In a couple of the letters my grandpa asks his family to send some newspapers from home and he says he includes some pressed leaves for his favorite (at least I think so) sister Lene. There weren’t any leaves in the envelope for that letter but we found a few others inserted into books and notebooks that my grandpa appears to have carried with him and brought home. I kinda love the song book with the Walt Whitman quote.
"I see America go singing to her destiny."
"I see America go singing to her destiny."

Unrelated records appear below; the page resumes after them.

r²SCAN predicts that double perovskite Sr$_2$CaWO$_6$ in P2$_1$/c, #14 (temperature: 600 K) has an upper cut-off frequency enclosing 50% of the integrated spectral thermal conductivity κ(ω) for 100 nm grains of 62 cm^-1 and an upper cut-off frequency enclosing 90% of the integrated spectral thermal conductivity κ(ω) for 100 nm grains of 262 cm^-1.
r2SCAN+rVV10 gives Sr2MgSb2 in Cmc21 (at 600 K) an upper cut-off frequency enclosing 50% of the integrated spectral thermal conductivity κ(ω) for 100 nm grains of 43 cm^-1 and an upper cut-off frequency enclosing 90% of the integrated spectral thermal conductivity κ(ω) for 100 nm grains of 93 cm^-1.
r²SCAN predicts that NiCr$_2$Se$_4$ in C2/m, #12 (temperature: 600 K) has an upper cut-off frequency enclosing 50% of the integrated spectral thermal conductivity κ(ω) for 100 nm grains of 72 cm^-1 and an upper cut-off frequency enclosing 90% of the integrated spectral thermal conductivity κ(ω) for 100 nm grains of 141 cm^-1.
r²SCAN predicts that Cu$_2$CdSiSe$_2$S$_2$ in Fmm2, #42 (temperature: 300 K) has an upper cut-off frequency enclosing 50% of the integrated spectral thermal conductivity κ(ω) for 100 nm grains of 41 cm^-1 and an upper cut-off frequency enclosing 90% of the integrated spectral thermal conductivity κ(ω) for 100 nm grains of 81 cm^-1.
r2SCAN+U predicts that inverse spinel NiGa$_2$O$_4$ in Imma, #74 (temperature: 300 K) has an upper cut-off frequency enclosing 50% of the integrated spectral thermal conductivity κ(ω) for 100 nm grains of 115 cm^-1 and an upper cut-off frequency enclosing 90% of the integrated spectral thermal conductivity κ(ω) for 100 nm grains of 270 cm^-1.
r²SCAN predicts that Be$_2$PN$_3$ in Cmc2$_1$, #36 (temperature: 300 K) has an upper cut-off frequency enclosing 50% of the integrated spectral thermal conductivity κ(ω) for 100 nm grains of 280 cm^-1 and an upper cut-off frequency enclosing 90% of the integrated spectral thermal conductivity κ(ω) for 100 nm grains of 524 cm^-1.
r²SCAN gives Sr$_2$P$_2$TeO$_9$ in P-1, #2 (temperature: 600 K) an upper cut-off frequency enclosing 50% of the integrated spectral thermal conductivity κ(ω) for 100 nm grains of 49 cm^-1 and an upper cut-off frequency enclosing 90% of the integrated spectral thermal conductivity κ(ω) for 100 nm grains of 314 cm^-1.
r2SCAN+U gives FeRhF6 in R-3 (at 300 K) an upper cut-off frequency enclosing 50% of the integrated spectral thermal conductivity κ(ω) for 100 nm grains of 88 cm^-1 and an upper cut-off frequency enclosing 90% of the integrated spectral thermal conductivity κ(ω) for 100 nm grains of 212 cm^-1.
r2SCAN+U gives BiMnSbO$_6$ in P-31c, #163 (temperature: 600 K) an upper cut-off frequency enclosing 50% of the integrated spectral thermal conductivity κ(ω) for 100 nm grains of 89 cm^-1 and an upper cut-off frequency enclosing 90% of the integrated spectral thermal conductivity κ(ω) for 100 nm grains of 361 cm^-1.
r²SCAN gives Y$_2$CSe in R3m, #160 (temperature: 600 K) an upper cut-off frequency enclosing 50% of the integrated spectral thermal conductivity κ(ω) for 100 nm grains of 106 cm^-1 and an upper cut-off frequency enclosing 90% of the integrated spectral thermal conductivity κ(ω) for 100 nm grains of 187 cm^-1.
r2SCAN+rVV10 predicts that CdSiSb2 in I-42d (at 600 K) has an upper cut-off frequency enclosing 50% of the integrated spectral thermal conductivity κ(ω) for 100 nm grains of 44 cm^-1 and an upper cut-off frequency enclosing 90% of the integrated spectral thermal conductivity κ(ω) for 100 nm grains of 109 cm^-1.
r²SCAN gives CaZr$_2$TeO$_8$ in Cmmm, #65 (temperature: 300 K) an upper cut-off frequency enclosing 50% of the integrated spectral thermal conductivity κ(ω) for 100 nm grains of 103 cm^-1 and an upper cut-off frequency enclosing 90% of the integrated spectral thermal conductivity κ(ω) for 100 nm grains of 287 cm^-1.
r2SCAN+U gives CaLaFeTaO$_6$ in Pc, #7 (temperature: 300 K) an upper cut-off frequency enclosing 50% of the integrated spectral thermal conductivity κ(ω) for 100 nm grains of 59 cm^-1 and an upper cut-off frequency enclosing 90% of the integrated spectral thermal conductivity κ(ω) for 100 nm grains of 280 cm^-1.
r2SCAN+U gives hexagonal perovskite RbNiCl$_3$ (temperature: 300 K) an upper cut-off frequency enclosing 50% of the integrated spectral thermal conductivity κ(ω) for 100 nm grains of 100 cm^-1 and an upper cut-off frequency enclosing 90% of the integrated spectral thermal conductivity κ(ω) for 100 nm grains of 199 cm^-1.
r2SCAN+rVV10 predicts that BaSrTeSe in R3m, #160 (temperature: 600 K) has an upper cut-off frequency enclosing 50% of the integrated spectral thermal conductivity κ(ω) for 100 nm grains of 55 cm^-1 and an upper cut-off frequency enclosing 90% of the integrated spectral thermal conductivity κ(ω) for 100 nm grains of 97 cm^-1.
r²SCAN predicts that CaSeO$_4$ in Cmce, #64 (temperature: 600 K) has an upper cut-off frequency enclosing 50% of the integrated spectral thermal conductivity κ(ω) for 100 nm grains of 66 cm^-1 and an upper cut-off frequency enclosing 90% of the integrated spectral thermal conductivity κ(ω) for 100 nm grains of 207 cm^-1.
r²SCAN predicts that BiAsO4 in I41/a (at 300 K) has an upper cut-off frequency enclosing 50% of the integrated spectral thermal conductivity κ(ω) for 100 nm grains of 89 cm^-1 and an upper cut-off frequency enclosing 90% of the integrated spectral thermal conductivity κ(ω) for 100 nm grains of 374 cm^-1.
r²SCAN gives RuAsP in Pmn2$_1$, #31 (temperature: 300 K) an upper cut-off frequency enclosing 50% of the integrated spectral thermal conductivity κ(ω) for 100 nm grains of 134 cm^-1 and an upper cut-off frequency enclosing 90% of the integrated spectral thermal conductivity κ(ω) for 100 nm grains of 232 cm^-1.
r²SCAN predicts that Gd$_3$AlCrS$_7$ in P1, #1 (temperature: 300 K) has an upper cut-off frequency enclosing 50% of the integrated spectral thermal conductivity κ(ω) for 100 nm grains of 38 cm^-1 and an upper cut-off frequency enclosing 90% of the integrated spectral thermal conductivity κ(ω) for 100 nm grains of 97 cm^-1.
r²SCAN predicts that Sm3FeAlS7 in P63 (at 300 K) has an upper cut-off frequency enclosing 50% of the integrated spectral thermal conductivity κ(ω) for 100 nm grains of 40 cm^-1 and an upper cut-off frequency enclosing 90% of the integrated spectral thermal conductivity κ(ω) for 100 nm grains of 178 cm^-1.
r2SCAN+U predicts that Fe$_6$O$_7$F$_5$ in C2, #5 (temperature: 300 K) has an upper cut-off frequency enclosing 50% of the integrated spectral thermal conductivity κ(ω) for 100 nm grains of 95 cm^-1 and an upper cut-off frequency enclosing 90% of the integrated spectral thermal conductivity κ(ω) for 100 nm grains of 251 cm^-1.
r²SCAN gives CeSF in P4/nmm, #129 (temperature: 300 K) an upper cut-off frequency enclosing 50% of the integrated spectral thermal conductivity κ(ω) for 100 nm grains of 82 cm^-1 and an upper cut-off frequency enclosing 90% of the integrated spectral thermal conductivity κ(ω) for 100 nm grains of 217 cm^-1.
r²SCAN predicts that Tb$_3$Si$_2$S$_8$I in C2/c, #15 (temperature: 300 K) has an upper cut-off frequency enclosing 50% of the integrated spectral thermal conductivity κ(ω) for 100 nm grains of 38 cm^-1 and an upper cut-off frequency enclosing 90% of the integrated spectral thermal conductivity κ(ω) for 100 nm grains of 199 cm^-1.
r2SCAN+rVV10 gives MgCd$_4$Te$_5$ in R3m, #160 (temperature: 300 K) an upper cut-off frequency enclosing 50% of the integrated spectral thermal conductivity κ(ω) for 100 nm grains of 34 cm^-1 and an upper cut-off frequency enclosing 90% of the integrated spectral thermal conductivity κ(ω) for 100 nm grains of 84 cm^-1.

He writes a bit about what things cost in the towns he's able to visit, translating the approximate worth of Francs to the dollar for the benefit of his family. Tucked into a small notebook we found a cache of paper French currency. The notes are tiny -- I've included a quarter in one of the images for scale (the notes are all approximately the same size). I've read that around the beginning of the war, people in France were hoarding coins for the value of the metals. So then local chambers of commerce started issuing bank notes that were backed by the central bank, including notes for centimes. It's interesting because the result is loads of banknotes being issued by different chambers of commerce, all of them with unique designs. Scroll through this site to see a ton of additional notes. They're very pretty!
Then my grandpa writes: “I am feeling fine now and hope I always will. Things are getting like the real thing now for I can hear the Big guns roar at night and during the day. But will be right in the noise most any time now for we move with this Co. just as soon as their rest expires.” And then immediately: “I wish you could send some chocolate to me for I seem to have a sweet tooth all of the time.”

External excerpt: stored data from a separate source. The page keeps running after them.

[HSE03] trigonal InSiTe3 (P-31m, #162), +3% shear strain between [11-20] and [1-100]: calculated bandgap energy = 0.75 eV
[r²SCAN] hexagonal AlO4P (P6_422, #181), +2% biaxial strain in the (0001) plane: electron effective mass m* = 0.54 m0
[WC] In2PdAu3Sn3 (P3m1): electronic density of states near the Fermi level (within about 0.2 eV) = 0.355 states/eV per atom
[HSE] ZnSnGeO5 (C2/c): calculated direct band gap = 3.763 eV
[GGA-PBEsol] orthorhombic ordered In0.5Al0.5As0.25Sb0.75 (Fmm2, #42) (remark: without LO-TO splitting): highest-frequency Γ mode without LO–TO splitting = 320 cm-1
[rev-vdW-DF2] trigonal ordered W0.75Mo0.25Se0.5Te1.5 (P3m1, #156): calculated bandgap energy = 0.41 eV
[GGA-PBEsol] rhombohedral Cd3SSe4Sn2 (R3m, #160) (remark: doubtful: the gap is so narrow that the bands may be inverted): hole conductivity effective mass (directional harmonic mean) = 0.714 m0
[SCAN] monoclinic OS2Se3Sn4Te2 (Pm, #6), +2.4% biaxial strain in the (001) plane: electronic density of states near the Fermi level (within about 0.4 eV) = 0.198 states/eV per atom
[vdW-DF-C09] orthorhombic CSi4 (Imm2, #44): electronic density of states near the Fermi level (within about 0.2 eV) = 0.054 states/eV per atom
[HSE] triclinic AsB4Ga2In2P7 (P1, #1), P1 order with 25% unlike pairs: calculated bandgap energy = 0.85 eV
[GGA-PBEsol] Mn3Ir4 (I4/mmm): electron spin polarization in an energy window around EF = 2.89 %, maximum site-projected spin moment = 0.704 μ_B
[GFN1-xTB (tight binding)] TaW8 (I4/mmm): atomic volume = 16.6 Å³/atom
[HSE] monoclinic Al2CdO4 (P2_1/m, #11), -1% biaxial strain in the (001) plane: calculated direct band gap = 4.166 eV
[vdW-DF3-opt2] monoclinic Cu2GeSe3 (Cm, #8): calculated bandgap energy = 0.00 eV; vs experiment: Cu2GeSe3 (diamond type): band gap 0.8 eV
[GGA-PBEsol] hexagonal AuO2Sb (P6_3/mmc, #194): lowest zone-centre optic mode frequency (negative when imaginary) = -106.2 cm-1
[LDA] trigonal ordered Cd0.5Zn0.5S (P3m1, #156): electron effective mass m* = 0.15 m0
[GGA-PBEsol] hexagonal SiTaTi (P-62m, #189): atomic volume = 15.4 Å³/atom
[r²SCAN] orthorhombic LuSi2Zr (Amm2, #38): atomic volume = 18.6 Å³/atom
[GGA-PBEsol] orthorhombic ZnGeN2 (Pna21), -1% uniaxial strain along [001]: atomic volume = 11.3 Å³/atom; vs experiment: unstrained ZnGeN2 (Pna21): volume 11.40 Å³/atom (diffraction)
[GGA-PBEsol] hexagonal CsPZn (P-6m2, #187), -1.6% uniaxial strain along [1-100]: hole conductivity effective mass (directional harmonic mean) = 0.256 m0, total energy per atom referenced to zero strain = 2.076 meV per atom, stress along the uniaxial loading direction (positive for tension) = -1.463 GPa
[GGA-PBEsol] monoclinic ordered In0.4Ga0.6P0.8Sb0.2 (Cm, #8): electron effective mass m* = 0.06 m0
[r²SCAN] Ge7S3SeTe3 (R3m): atomic volume = 24.2 Å³/atom
[GGA-PBEsol] TiRhCoSn (R3m): formation energy = -0.54 eV atom⁻¹
[SevenNet-l3i5 (machine-learned potential)] Al2Ga2S5Se (C2), -1.5% biaxial strain in the (001) plane: total energy per atom referenced to zero strain = 4.966 meV per atom, mean in-plane stress σ∥ (positive = tensile) = -2.892 GPa
[BLYP] Hf5C4As (Immm): electronic density of states near the Fermi level (within about 0.2 eV) = 0.175 states/eV per atom
[sX-LDA] monoclinic Ba2Na2SeTe2 (C2/m, #12): calculated direct band gap = 2.193 eV
[vdW-DF] tetragonal Mo4Ti3 (I4/mmm, #139), on the lattice of V3Mo4: electronic density of states near the Fermi level (within about 0.2 eV) = 1.250 states/eV per atom
[LDA] tetragonal Ni2RuW5 (P-4m2, #115): electronic density of states near the Fermi level (within about 0.2 eV) = 0.835 states/eV per atom
[r²SCAN] tetragonal As2BaCrCu (I-4m2, #119), spins 120° spiral: electronic density of states near the Fermi level (within about 0.4 eV) = 0.586 states/eV per atom, maximum site-projected spin moment = 3.000 μ_B
[r²SCAN] tetragonal Co2Lu3Zn (P4/mmm, #123), on the lattice of Y3Co2Zn: electronic density of states near the Fermi level (within about 0.2 eV) = 0.621 states/eV per atom, electron spin polarization in an energy window around EF = 15.20 %, Hill shear modulus = 40.26 GPa, Young's modulus (Voigt–Reuss–Hill average) = 96.35 GPa, elastic modulus C11 = 117.5 GPa, elastic modulus C12 = 18.26 GPa
[GGA-PBEsol] Ag2Pd3Sn (C2/m): formation energy = -0.33 eV atom⁻¹
[GGA-PBEsol] orthorhombic Ag3CoNi4 (Cmmm, #65): electronic density of states near the Fermi level (within about 0.2 eV) = 1.253 states/eV per atom, electron spin polarization in an energy window around EF = -74.24 %, maximum site-projected spin moment = 1.866 μ_B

By the last of these letters, sent on Aug. 18th, he hasn't made it to the front yet but is ready for it all to end. "Hope this is over with pretty soon so I may get home and see you all again," he writes. He still hasn’t received any mail from home and wonders if moving around so often has caused a delay in delivery. I’ve done just a tiny bit of reading about the mail service during the war and hope to research that a bit more because it’s really amazing when you think about it, that the soldiers actually received mail and that they could send letters too. 
One update about my previous post before I close. I realized that the photo portraits of my grandpa couldn’t have been the ones he referenced having taken when he was at Camp Merritt before getting shipped across the ocean because of a couple of clues I missed. One is that you can see the Yankee Division insignia on his sleeve, and when he was at Camp Merritt he wasn’t yet in the Yankee Division. I also noticed that the cardboard folder those photos are inserted in says “The Webb Studio, Euclid Ave.” I couldn’t find any evidence online of a photography studio called Webb but I know that Euclid Ave. is a main street in Cleveland. There are Euclid Ave.s in other towns but now I’m thinking those photos must have been taken when he got home, after the war.

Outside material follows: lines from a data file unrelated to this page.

Calculated properties

* TaNbGe (space group Fmmm), -1% uniaxial strain along [001]: SevenNet-0 (machine-learned potential) lowest q = 0 optical phonon frequency ν_opt (minus sign if imaginary) 62.39 cm^-1
* HgCdSe2 (space group P3m1): DFT-PBEsol lowest q = 0 optical phonon frequency ν_opt (minus sign if imaginary) 20.41 cm^-1
* Nb₃Ru (space group Fm3̄m, #225), at 10 GPa: HISS lowest q = 0 optical phonon frequency ν_opt (minus sign if imaginary) 220.7 cm^-1
* Cd₂InAl₃O₈ (space group R3̄m, #166): DFT-r2SCAN lowest q = 0 optical phonon frequency ν_opt (minus sign if imaginary) 131.7 cm^-1, directionally averaged lattice thermal conductivity κL at room temperature 13.19 W m-1 K-1, in-plane (⊥ c) lattice thermal conductivity at room temperature 11.41 W m-1 K-1, c-axis lattice thermal conductivity at room temperature 16.74 W m-1 K-1, directionally averaged lattice thermal conductivity at room temperature without isotope scattering 13.42 W m-1 K-1
* In₃Al₃NP₅ (space group P3m1, #156), at 1.5 GPa: DFT-r2SCAN lowest q = 0 optical phonon frequency ν_opt (minus sign if imaginary) 39.10 cm^-1
* Sr₂CAs₂ClBr (space group Cm, #8): DFT-PBEsol lowest q = 0 optical phonon frequency ν_opt (minus sign if imaginary) 31.99 cm^-1
* NaAgZnSiTe₄ (space group I4̄, #82): DFT-r2SCAN lowest q = 0 optical phonon frequency ν_opt (minus sign if imaginary) 24.16 cm^-1
* NaAgAlF₆ (space group C2, #5): SevenNet-l3i5 (machine-learned potential) (remark: doubtful) lowest q = 0 optical phonon frequency ν_opt (minus sign if imaginary) 72.60 cm^-1
* InAl₂ (space group R3̄m, #166): DFT-PBEsol lowest q = 0 optical phonon frequency ν_opt (minus sign if imaginary) 157.5 cm^-1
* NiAg₂Cu₃ (space group P2/m, #10): DFT-PBEsol lowest q = 0 optical phonon frequency ν_opt (minus sign if imaginary) 61.10 cm^-1
* Sn₃Si₇ (space group I4̄m2, #119), uniaxial strain ∥ [110]: -1.5%: DFT-r2SCAN lowest q = 0 optical phonon frequency ν_opt (minus sign if imaginary) 37.42 cm^-1
* Hg₃ZnSe₂Te₂ (space group R3m, #160): Stillinger-Weber (force field) lowest q = 0 optical phonon frequency ν_opt (minus sign if imaginary) 29.27 cm^-1
* W₃MoS₅Se₃ (space group P3m1, #156), uniaxial strain ∥ [112̄0]: +0.8%: r2SCAN+D3(BJ) lowest q = 0 optical phonon frequency ν_opt (minus sign if imaginary) 16.43 cm^-1
* NbAu4 (space group I4/m), -2.4% uniaxial strain along [001], other dimensions held: DFT-PBEsol lowest q = 0 optical phonon frequency ν_opt (minus sign if imaginary) 87.27 cm^-1
* AuBiOTe (space group Cmme), at 3 GPa: PET-MAD-S 1.6 (machine-learned potential) lowest q = 0 optical phonon frequency ν_opt (minus sign if imaginary) 23.97 cm^-1
* Al₃As₂Bi (space group Imm2, #44), constrained to the Al₃As₂Sb lattice: DFT-PBEsol lowest q = 0 optical phonon frequency ν_opt (minus sign if imaginary) 49.13 cm^-1
* BaCaIn₂N₂ (space group Imma, #74): PET-OMAD-S (machine-learned potential) lowest q = 0 optical phonon frequency ν_opt (minus sign if imaginary) -154.5 cm^-1
* BaIn₂O₂ (space group I4₁/amd, #141), constrained to the BaAu₂O₂ lattice: DFT-PBEsol lowest q = 0 optical phonon frequency ν_opt (minus sign if imaginary) -312.1 cm^-1
* Ca₄CoCuAg₂N₂ (space group I4/mmm, #139), constrained to the Sr₄CoCuAg₂N₂ lattice: DFT-r2SCAN lowest q = 0 optical phonon frequency ν_opt (minus sign if imaginary) 20.42 cm^-1
* KGeO₆I (space group P312, #149): DFT-PBEsol lowest q = 0 optical phonon frequency ν_opt (minus sign if imaginary) 105.7 cm^-1, average electronic part of the relative permittivity 3.116, orientationally averaged refractive index in the long-wavelength limit 1.765, Δn (ne − no) -0.294
* B₇NP₆ (space group I4̄m2, #119): DFT-r2SCAN lowest q = 0 optical phonon frequency ν_opt (minus sign if imaginary) -122.4 cm^-1
* K₂SCl₆ (space group Fm3̄m, #225): DFT-PBEsol lowest q = 0 optical phonon frequency ν_opt (minus sign if imaginary) 12.03 cm^-1, average electronic part of the relative permittivity 3.877, orientationally averaged refractive index in the long-wavelength limit 1.969, Δn (ne − no) 0.000
* Y6Ge3Se2S (space group C2/m), +1.5% biaxial strain in the (001) plane: DFT-r2SCAN lowest q = 0 optical phonon frequency ν_opt (minus sign if imaginary) 104.3 cm^-1
* Ca₂LaTaO₆ (space group C2/m, #12): SevenNet-0 (machine-learned potential) lowest q = 0 optical phonon frequency ν_opt (minus sign if imaginary) 48.65 cm^-1
* Hg₃ZnS₃Te (space group Pm, #6): DFT-PBEsol lowest q = 0 optical phonon frequency ν_opt (minus sign if imaginary) 24.40 cm^-1
* Ga₂AlBi₃ (space group Pmm2, #25): PET-OMAD-S (machine-learned potential) (remark: metallic, and in good metals electrons carry most of the heat; the lattice part leaves out scattering by electrons, so may be too high) lowest q = 0 optical phonon frequency ν_opt (minus sign if imaginary) 25.77 cm^-1, directionally averaged lattice thermal conductivity κL at room temperature 8.458 W m-1 K-1, directionally averaged lattice thermal conductivity at room temperature without isotope scattering 8.480 W m-1 K-1
* Ba₃Sn₂O₇ (space group Cmmm, #65), (001) plane strained biaxially by +2%: DFT-PBEsol lowest q = 0 optical phonon frequency ν_opt (minus sign if imaginary) 30.27 cm^-1, average electronic part of the relative permittivity 4.492, orientationally averaged refractive index in the long-wavelength limit 2.119
* B1 InAs, uniaxial strain ∥ [110]: -4.5%: DFT-r2SCAN lowest q = 0 optical phonon frequency ν_opt (minus sign if imaginary) 105.4 cm^-1
* Ba₄SeTe₃ (space group Pmmm, #47), (001) plane strained biaxially by -0.8%: DFT-r2SCAN lowest q = 0 optical phonon frequency ν_opt (minus sign if imaginary) 42.81 cm^-1, average electronic part of the relative permittivity 5.225, orientationally averaged refractive index in the long-wavelength limit 2.286
* MgAl2O4 (space group Cmcm): r2SCAN+D4 lowest q = 0 optical phonon frequency ν_opt (minus sign if imaginary) 119.2 cm^-1, average electronic part of the relative permittivity 3.082, orientationally averaged refractive index in the long-wavelength limit 1.756 [experiment: MgAl2O4 (Fd-3m): electronic permittivity 2.77 (300 K, infrared reflectance); MgAl2O4 (spinel, Fd-3m): refractive index 1.719 (at 589 nm, natural mineral)]
* Sc₃Pd₂Zn₃ (space group P6̄2m, #189): PET-OMAD-S (machine-learned potential) lowest q = 0 optical phonon frequency ν_opt (minus sign if imaginary) 82.90 cm^-1
* PdSn (space group P6₃/mmc, #194): DFT-HSE06 lowest q = 0 optical phonon frequency ν_opt (minus sign if imaginary) 105.4 cm^-1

We have a few other photo portraits of my grandpa in his uniform including the one at the top of this post. It’s clearly a studio shot and my guess is it was taken at a different time than the others but I only say that because I think his hair looks different. He has a few postcards sent or given to him by friends, also in uniform, and I wonder if those and this one were taken when they were on leave, maybe in Paris.